Study questions:
A: According to the comment thread, which activity filled the daytime on the team-building retreats that the friend in high finance was sent on?
B: Check each statement against the comment thread, answering yes if it agrees and no if it does not, and quote the deciding words exactly: (i) Everyone in the team at the partner's last workplace received a copy of WMMC?. (ii) The special guest at the retreat was really the author of WMMC?. (iii) Most councils have enough money for that sort of spending.

Text segment:
January 25th, 2008 @ 2:45 pm
And I was just thinking of you…
January 25th, 2008 @ 3:53 pm
a heh. that’s a bit scary.
I do like this though
January 25th, 2008 @ 3:54 pm
gah, link was broken.
http://lifehacker.com/software/feature/geek-to-live-ban-timewasting-web-sites-146448.php
January 29th, 2008 @ 4:50 pm
At my partner’s last workplace everyone in the ‘team’ was made to read WMMC?, indeed each person was given a copy. They were then sent on a team-building retreat with secret special guest who turned out to be none other than Dr Whatshisname the author of WMMC?. Only later on they found out it wasn’t really world-famous Dr Thingo but an actor their manager hired for the day to impersonate him.
January 31st, 2008 @ 2:52 pm
Oh Laura! Funny. Yes it’s not uncommon for the book to be handed out ‘for free’. Which already makes you wonder.
What industry does yr partner work in? Must be ok if they can afford team-building retreats. A friend of mine in high finance got sent on those too. Cocktails at night, paint-ball during the day. She showed me the bruises afterwards, and they seemed… symbolic.
February 4th, 2008 @ 1:43 pm
Local Government. That was at his last job, in Peter Costello territory – most councils don’t have that sort of money to chuck around.

Data segment:
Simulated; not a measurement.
{"formula": "TlMnSeF2", "space_group": "P4/mmm", "property": "magnetic ground state among collinear orders", "method": {"name": "r²SCAN", "program": "dft", "known_error": "On oxides and halides that come out as metals without a U in our tests, it told rightly whether a magnet has a net moment or is an antiferromagnet in 25 of 44, and gave moments to 32 of 38 that have no magnetic order. Its competing phases and elements may have used any of our builds. Put on one zero, their energies agreed within 0.13 meV per atom in nine of ten, but about one magnetic run in fifty ended in another state."}, "notes": ["The moments are spins alone, and a site's is that within a sphere whose radius is about 0.4 of its atom's shortest bond.", "The values with spin–orbit coupling rest on a further run, with no atom moved and the spins started along c. All the others leave it out.", "Plain r²SCAN's moments in the antiferromagnetic metals that we tested were about right where the measured ones are large, but 1 to 2 μB too high where those are about 2 μB or less. Plain r²SCAN also gives moments, small or large, to many metals that have no magnetic order.", "Without a U, r²SCAN can turn an insulating oxide or halide with moments into a metal."], "caution": "Some of these results are doubtful; see the notes after them.", "values": {"magnetic_order": "antiferromagnetic", "kind_of_order_is_decided_in_this_method": true, "net_moment_μB_per_formula_unit": 0.0, "site_moments_μB": {"Mn": [4.0, -4.0], "F": [0.06, -0.06]}, "with_spin_orbit": {"sizes_of_spin_moments_μB": {"Mn": 4.0}}, "without_it_on_the_same_k_points": {"sizes_of_spin_moments_μB": {"Mn": 4.0}}, "list_of_orders": [{"order": "parallel spins", "energy_meV_per_magnetic_atom": 0}, {"order": "the ground state's order (spins opposed in none of the Mn–Mn pairs at 4.12 Å and all at 5.40 Å)", "energy_meV_per_magnetic_atom": 4.1}, {"order": "spins opposed in 1/4 of the Mn–Mn pairs at 4.12 Å and none at 5.40 Å", "energy_meV_per_magnetic_atom": 11.7}, {"order": "spins opposed in half of the Mn–Mn pairs at 4.12 Å and none at 5.40 Å", "energy_meV_per_magnetic_atom": 27}, {"order": "spins opposed in all of the Mn–Mn pairs at 4.12 Å and all at 5.40 Å", "energy_meV_per_magnetic_atom": 74}]}, "structure": {"cell": {"a": 4.097, "c": 5.506}, "sites": [["Tl", "1a", 0, 0, 0], ["Mn", "1d", 0.5, 0.5, 0.5], ["Se", "1c", 0.5, 0.5, 0], ["F", "2e", 0, 0.5, 0.5]], "relaxed_in": "r²SCAN", "starting_structure": "a calculated one from the Alexandria database"}, "ground_state": {"method": "r²SCAN", "program": "dft", "energy_above_hull_meV_per_atom": 97}, "notes_on_the_results": {"notes": ["By their coarse meshes of k-points, the list's energies can be several meV off.", "Spins are parallel out to 4.10 Å, and opposed in all of the Mn–Mn pairs at 5.51 Å and in none at 5.79 Å. The spins form alternating (001) layers, 5.5 Å apart. The pairs that Se or F bridges at over 140° are Mn–F–Mn at 4.10 Å (180°), all parallel; and Mn–Se–Mn at 5.51 Å (180°), all opposed.", "This is the lowest state found from seven collinear starts. The list's distances and energies, per Mn, are from rougher runs with fewer k-points, on the structure relaxed from parallel spins. With the two compared states relaxed and with the full k-points, this state lies 11.1 meV per Mn below parallel spins. The list leaves out further states, from +31 up.", "This order ends lower than in the list, after a relaxation that strains the crystal by up to 1.9%."]}}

Answers:
A: Paint-ball.

B: (i) Yes: "each person was given a copy". (ii) No: "it wasn’t really world-famous Dr Thingo but an actor their manager hired for the day to impersonate him". (iii) No: "most councils don’t have that sort of money to chuck around".